Much of the last academic year was marked by turmoil over the war. Jewish students at Berkeley had to be evacuated from an event as counter protesters forced open a door at the venue. Cal Poly Humboldt demonstrators occupied an administrative building for days. And counter protesters, some of them still unidentified, viciously beat occupants of a pro-Palestinian encampment at the University of California Los Angeles.

The Legislature’s Jewish Caucus members, all Democrats, were frustrated by the responses of university leaders — and responded with legislation. At first, they sought more sweeping changes, including a ban on calls for genocide, but that provision and others that tested free speech rights were removed.
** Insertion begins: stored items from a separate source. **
Surrogate-model predictions

Formula, Space group, Case, Functional, Remark, Result
gallium arsenide, -, nearest-neighbor Fe_Ga–Si_As pair, surrogate HSE06, shallow levels aren't counted, (−1/−2) thermodynamic transition level below the conduction band edge 0.28 eV
diamond cubic Si, Fd-3m, As on Si's site next to interstitial Co, ML-predicted HSE06, -, E_b (isolated defects minus complex) for neutral pair from neutral constituents 0.22 eV
bixbyite yttrium oxide, -, nearest-neighbor Al_Y–Cu_Y pair, surrogate HSE06, -, E_b (isolated defects minus complex) for Fermi energy at the conduction band edge 0.11 eV
β-silicon carbide, -, nearest-neighbor O_C–Sn_C pair, ML-HSE06, shallow levels aren't counted, (+2/+1) thermodynamic transition level above the valence band edge 1.64 eV
monoclinic HfO2, P21/c, Nb on Hf's site next to Zr on Hf's site, ML-predicted HSE06, -, E_b (isolated defects minus complex) for (Nb_Hf–Zr_Hf)⁰ formed from Nb_Hf⁰ + Zr_Hf⁰ 0 eV
wurtzite GaN, P63mc, Mn on Ga's site next to interstitial Ni, ML-estimated HSE06, -, E_b (isolated defects minus complex) for (Mn_Ga–Niᵢ)⁺¹ formed from Mn_Ga⁰ + Niᵢ⁺¹ 0.91 eV
beta-Ga2O3, C2/m, Be on Ga's site next to Lu on Ga's site, estimated HSE06, -, E_b (isolated defects minus complex) for Fermi level at the host's own trapped hole's level 0.38 eV
ceria (CeO₂), -, nearest-neighbor Li_Ce–Nb_Ce pair, ML-estimated HSE06, shallow levels aren't counted, (0/−2) thermodynamic transition level above the valence band edge 1.39 eV
hexagonal boron nitride, -, nearest-neighbor Ca_B–N_B pair, ML-HSE06, -, E_b (isolated defects minus complex) for (Ca_B–N_B)⁻¹ formed from Ca_B⁻¹ + N_B⁰ 1.33 eV
A-type lanthanum oxide, -, nearest-neighbor As_O–B_La pair, ML-HSE06, shallow levels aren't counted, (+5/+3) thermodynamic transition level above the valence band edge 1.88 eV
wurtzite BeO, P63mc, P on O's site next to interstitial Na, estimated HSE06, -, E_b (isolated defects minus complex) for (P_O–Naᵢ)⁺¹ formed from P_O⁰ + Naᵢ⁺¹ 0.41 eV
cubic diamond (carbon), -, nearest-neighbor N_C–Zn_C pair, ML-HSE06, -, E_b (isolated defects minus complex) for neutral pair from neutral constituents 5.36 eV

The state’s public universities haven’t fought the changes, and some campuses have already begun steps such as code of conduct updates.

Yet the ACLU contested some of the proposals, arguing in one letter to lawmakers that the codes of conduct change would be duplicative and “only serves to chill the speech of students.” Also opposed were the United Auto Workers 4811, a campus workers union at the UC that went on strike last spring in protest of the system’s response to pro-Palestinian demonstrations. That work stoppage caused some Jewish lawmakers to reject legislation that would have provided unemployment benefits to striking workers.

In addition to this round of legislation, Newsom also signed a bill meant to prevent “hate littering” — the distribution of flyers and other materials on private property that threaten or harass people based on their identity.